* _Instructions to follow_: For the entries that follow, restate word for word the line containing "Ag₂Au₆Al; Immm; -;", the line containing "Mg₂YPd₃; P4/mmm; neutral", and every line that lies between them.

* _Information_:
──────
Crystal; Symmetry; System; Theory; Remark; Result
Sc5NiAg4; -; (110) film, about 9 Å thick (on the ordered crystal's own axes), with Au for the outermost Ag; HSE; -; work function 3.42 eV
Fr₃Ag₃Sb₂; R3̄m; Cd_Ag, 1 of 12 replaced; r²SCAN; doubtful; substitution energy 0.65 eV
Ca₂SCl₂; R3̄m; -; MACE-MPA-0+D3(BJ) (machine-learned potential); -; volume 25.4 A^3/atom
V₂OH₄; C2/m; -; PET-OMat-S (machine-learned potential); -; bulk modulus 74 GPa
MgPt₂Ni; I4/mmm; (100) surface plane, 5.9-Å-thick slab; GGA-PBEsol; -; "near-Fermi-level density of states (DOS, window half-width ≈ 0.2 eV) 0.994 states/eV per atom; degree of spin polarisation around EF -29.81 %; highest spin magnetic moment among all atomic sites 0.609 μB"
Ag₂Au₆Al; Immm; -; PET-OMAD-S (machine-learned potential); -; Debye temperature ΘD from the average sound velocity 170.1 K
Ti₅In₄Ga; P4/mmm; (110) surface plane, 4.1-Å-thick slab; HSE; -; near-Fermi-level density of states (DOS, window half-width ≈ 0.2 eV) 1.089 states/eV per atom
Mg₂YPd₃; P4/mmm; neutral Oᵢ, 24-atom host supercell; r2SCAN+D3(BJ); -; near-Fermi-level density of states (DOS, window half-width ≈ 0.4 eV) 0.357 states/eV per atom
──────
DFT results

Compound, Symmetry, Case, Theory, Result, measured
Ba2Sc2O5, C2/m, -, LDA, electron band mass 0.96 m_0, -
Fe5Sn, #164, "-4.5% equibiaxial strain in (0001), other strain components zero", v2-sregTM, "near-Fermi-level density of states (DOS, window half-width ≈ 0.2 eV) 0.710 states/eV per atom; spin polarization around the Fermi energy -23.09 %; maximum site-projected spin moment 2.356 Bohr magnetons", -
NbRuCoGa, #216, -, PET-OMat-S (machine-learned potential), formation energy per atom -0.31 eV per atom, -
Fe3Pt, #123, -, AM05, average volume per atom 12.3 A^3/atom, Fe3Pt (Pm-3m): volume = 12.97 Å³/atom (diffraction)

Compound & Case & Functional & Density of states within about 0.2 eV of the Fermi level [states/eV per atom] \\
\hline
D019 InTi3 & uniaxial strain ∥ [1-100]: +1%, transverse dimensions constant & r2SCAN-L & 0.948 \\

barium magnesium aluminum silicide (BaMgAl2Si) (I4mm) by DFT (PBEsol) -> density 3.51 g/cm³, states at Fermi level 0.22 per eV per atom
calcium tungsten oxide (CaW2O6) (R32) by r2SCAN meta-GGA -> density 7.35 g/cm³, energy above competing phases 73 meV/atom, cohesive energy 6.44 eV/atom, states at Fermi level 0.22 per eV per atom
──────
* _Task response_:
Ag₂Au₆Al; Immm; -; PET-OMAD-S (machine-learned potential); -; Debye temperature ΘD from the average sound velocity 170.1 K
Ti₅In₄Ga; P4/mmm; (110) surface plane, 4.1-Å-thick slab; HSE; -; near-Fermi-level density of states (DOS, window half-width ≈ 0.2 eV) 1.089 states/eV per atom
Mg₂YPd₃; P4/mmm; neutral Oᵢ, 24-atom host supercell; r2SCAN+D3(BJ); -; near-Fermi-level density of states (DOS, window half-width ≈ 0.4 eV) 0.357 states/eV per atom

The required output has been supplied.